Although the four-color theorem can be described in language that a child can understand, its proof is so difficult that more than one hundred years passed between the first statement of the problem and its successful proof. During that interval, many of the finest mathematicians worked on the problem, and one invalid proof was accepted as correct for more than a decade. The correct proof, discovered in 1976, was no less controversial, for it made unprecedented use of computers to do calculations that mathematicians could not check by hand. This brought into question the feasibility of examining the proof for errors, a key part of the acceptance of a proof by the mathematical community.
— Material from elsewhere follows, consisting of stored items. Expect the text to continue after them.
Relaxed point defects in Y2GaSn (P21/m)

Each is one defect in a periodic cell, named by the atoms that it adds and removes. Nearby atoms may have rearranged, and its site needn't be the most stable one. Unless it was free, the lattice is the bulk crystal's, which may come from another functional.

One Y vacancy (Ga12Sn12Y23), relaxed in r2SCAN:
47
Lattice="5.9962 -8.2672 0.0104 -8.6471 0 8.2763 -11.9924 -8.2672 -0.0207" pbc="T T T"
Y -4.467 -13.441 0.533
Y -10.476 -9.293 0.516
Y -4.463 -9.297 0.529
Y 1.522 -9.279 0.534
Y -4.474 -5.166 0.523
Y 1.516 -5.195 0.533
Ga -7.308 -13.415 1.733
Ga -7.293 -9.298 1.698
Ga -1.278 -9.296 1.724
Ga -7.281 -5.167 1.69
Ga -1.284 -5.169 1.727
Ga -1.305 -1.059 1.724
Sn -8.943 -15.507 2.361
Sn -9.017 -11.363 2.379
Sn -3.002 -11.373 2.394
Sn -9.005 -7.229 2.373
Sn -3.001 -7.234 2.415
Sn -3.015 -3.098 2.398
Y -11.947 -11.393 3.521
Y -5.94 -11.337 3.517
Y -5.949 -7.237 3.518
Y 0.088 -7.236 3.534
Y -5.942 -3.107 3.517
Y -8.651 -13.472 4.722
Y -14.65 -9.264 4.722
Y -8.722 -9.287 4.738
Y -8.721 -5.168 4.741
Y -2.703 -9.304 4.76
Y -2.703 -5.174 4.769
Sn -11.678 -9.25 5.82
Sn -11.677 -5.204 5.817
Sn -11.619 -13.434 5.877
Sn -5.653 -9.303 5.878
Sn -5.654 -5.165 5.872
Sn -5.627 -1.049 5.88
Ga -7.391 -7.234 6.547
Ga -13.358 -15.507 6.575
Ga -13.329 -11.363 6.56
Ga -7.358 -11.371 6.562
Ga -13.35 -7.232 6.625
Ga -7.363 -3.102 6.563
Y -16.148 -11.402 7.73
Y -10.162 -11.326 7.725
Y -16.152 -7.243 7.713
Y -4.202 -7.236 7.729
Y -10.169 -3.111 7.735
Y -10.179 -7.226 7.768

One interstitial N atom (Ga12NSn12Y24, net moment 0.8 μB), relaxed in r2SCAN with the lattice free:
49
Lattice="3.3376 0 8.2506 0 -12.45 0 5.3853 24.8999 -16.5194" pbc="T T T"
Y 5.44 13.475 -13.022
Y 5.475 17.631 -13.012
Y 5.44 21.788 -13.022
Sn 5.527 11.406 -10.697
Sn 5.756 15.516 -10.641
Sn 5.756 19.747 -10.641
Ga 4.056 5.181 -10.008
Ga 3.938 9.303 -9.999
Ga 3.938 13.509 -9.999
Y 7.308 13.258 -8.838
Y 7.245 17.631 -8.827
Y 7.308 22.005 -8.838
Y 4.221 3.103 -7.763
Y 4.221 7.26 -7.763
Y 4.189 11.406 -7.734
Ga 7.46 15.54 -6.573
Ga 7.46 19.723 -6.573
Ga 7.333 11.406 -6.364
Sn 5.744 5.181 -5.937
Sn 5.68 9.296 -5.894
Sn 5.68 13.516 -5.894
Y 2.777 5.181 -4.82
Y 2.732 1.031 -4.744
Y 2.732 9.332 -4.744
Y 6.03 3.131 -3.553
Y 6.03 7.232 -3.553
Y 5.91 11.406 -3.537
Sn 3.049 -1.044 -2.411
Sn 3.123 3.184 -2.445
Sn 3.123 7.179 -2.445
Ga 1.445 -3.24 -1.772
Ga 1.445 1.153 -1.772
Ga 1.347 -7.269 -1.746
Y 4.484 1.038 -0.539
Y 4.571 5.181 -0.523
Y 4.484 9.325 -0.539
Y 1.425 -1.044 0.405
Y 1.544 -9.349 0.505
Y 1.544 -5.188 0.505
Ga 4.726 -1.044 1.706
Ga 4.72 3.089 1.708
Ga 4.72 7.273 1.708
Sn 3.03 -7.269 2.366
Sn 3.007 -3.09 2.385
Sn 3.007 1.002 2.385
Y 3.309 -9.344 4.733
Y 3.309 -5.193 4.733
Y 3.269 -1.044 4.921
N 3.14 -1.044 7.139

One Ga vacancy (Ga11Sn12Y24), relaxed in r2SCAN:
47
Lattice="5.9962 -8.2672 0.0104 -8.6471 0 8.2763 -11.9924 -8.2672 -0.0207" pbc="T T T"
Y -4.483 -13.438 0.53
Y -4.494 -9.366 0.508
Y -10.478 -9.31 0.519
Y 1.533 -9.281 0.542
Y 1.533 -5.172 0.539
Y -4.489 -5.108 0.499
Ga -7.272 -13.437 1.711
Ga -7.273 -9.311 1.695
Ga -1.268 -9.298 1.708
Ga -7.28 -5.163 1.673
Ga -1.261 -5.168 1.718
Ga -1.277 -1.032 1.709
Sn -3.021 -7.231 2.328
Sn -9.001 -11.369 2.394
Sn -3.002 -11.364 2.391
Sn -9.005 -7.235 2.392
Sn -2.998 -3.105 2.387
Sn -8.977 -15.504 2.461
Y -11.928 -11.359 3.538
Y -5.93 -11.376 3.541
Y -11.913 -7.235 3.532
Y -5.935 -7.226 3.495
Y 0.06 -7.24 3.529
Y -5.942 -3.102 3.513
Y -2.705 -9.287 4.738
Y -2.711 -5.188 4.738
Y -8.696 -13.367 4.775
Y -14.704 -9.374 4.76
Y -8.725 -9.304 4.759
Y -8.724 -5.154 4.756
Sn -11.635 -13.453 5.881
Sn -11.69 -9.272 5.893
Sn -5.641 -9.27 5.874
Sn -11.674 -5.189 5.891
Sn -5.648 -5.166 5.871
Sn -5.645 -1.047 5.887
Ga -13.368 -11.392 6.542
Ga -13.366 -15.506 6.554
Ga -7.349 -11.339 6.561
Ga -7.361 -7.23 6.566
Ga -7.375 -3.105 6.563
Y -16.173 -11.383 7.738
Y -10.18 -11.348 7.722
Y -10.147 -7.233 7.719
Y -10.176 -3.107 7.721
Y -16.241 -7.247 7.761
Y -4.176 -7.224 7.769

One Sn vacancy (Ga12Sn11Y24), relaxed in r2SCAN:
47
Lattice="5.9962 -8.2672 0.0104 -8.6471 0 8.2763 -11.9924 -8.2672 -0.0207" pbc="T T T"
Y -4.446 -13.412 0.542
Y -10.443 -9.311 0.532
Y -4.5 -9.298 0.523
Y 1.517 -9.302 0.515
Y -4.495 -5.155 0.521
Y 1.511 -5.19 0.516
Ga -7.25 -13.442 1.725
Ga -7.349 -9.284 1.73
Ga -1.291 -9.285 1.714
Ga -7.342 -5.179 1.733
Ga -1.287 -5.172 1.709
Ga -1.254 -1.039 1.732
Sn -8.994 -15.509 2.385
Sn -9.025 -11.388 2.388
Sn -3.017 -11.345 2.408
Sn -3.021 -7.228 2.405
Sn -3.008 -3.102 2.398
Y -11.939 -11.385 3.511
Y -5.955 -11.332 3.509
Y -11.93 -7.241 3.507
Y -5.994 -7.236 3.475
Y 0.06 -7.232 3.526
Y -5.949 -3.114 3.508
Y -14.697 -9.308 4.744
Y -8.706 -9.318 4.716
Y -8.699 -5.145 4.719
Y -8.703 -13.444 4.752
Y -2.704 -9.282 4.774
Y -2.705 -5.168 4.771
Sn -11.633 -5.159 5.849
Sn -11.629 -13.443 5.869
Sn -11.629 -9.309 5.863
Sn -5.638 -9.285 5.878
Sn -5.635 -5.174 5.884
Sn -5.633 -1.034 5.875
Ga -7.369 -11.359 6.544
Ga -13.369 -7.233 6.543
Ga -7.398 -7.231 6.497
Ga -13.33 -15.504 6.608
Ga -13.356 -11.376 6.559
Ga -7.363 -3.099 6.561
Y -10.174 -7.232 7.735
Y -10.17 -3.094 7.746
Y -16.164 -11.358 7.755
Y -10.175 -11.384 7.761
Y -16.17 -7.232 7.795
Y -4.141 -7.237 7.769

The first person to pose the map-coloring question appears to have been Francis Guthrie, a student at University College London. In 1852, Guthrie passed the question on through his brother to Augustus De Morgan, who immediately wrote to William Rowan Hamilton,
"A student of mine asked me today to give him a reason for a fact which I did not know was a fact--and do not yet. He says that if a figure be anyhow divided and the compartments differently coloured so that figures with any portion of common boundary line are differently coloured--four colours may be wanted, but not more.... If you retort with some very simple case which makes me out a stupid animal, I think I must do as the Sphinx did...."
Hamilton's reply was quick and terse: "I am not likely to attempt your quaternion of colour very soon."
De Morgan continued to publicize the new problem, and soon it had attracted a good deal of attention. In 1879 Alfred Bray Kempe announced that he had proven the four-color theorem. His argument hinged on a method to color the countries one at a time, sometimes adjusting the color of previously colored countries to allow one of the colors to be used for a new country. Kempe's proof was hailed by the mathematical community, and Kempe was elected a fellow of the Royal Society. However, in 1890 Percy John Heawood found errors in the proof that Kempe was unable to correct, and the four-color theorem was returned to the status of conjecture.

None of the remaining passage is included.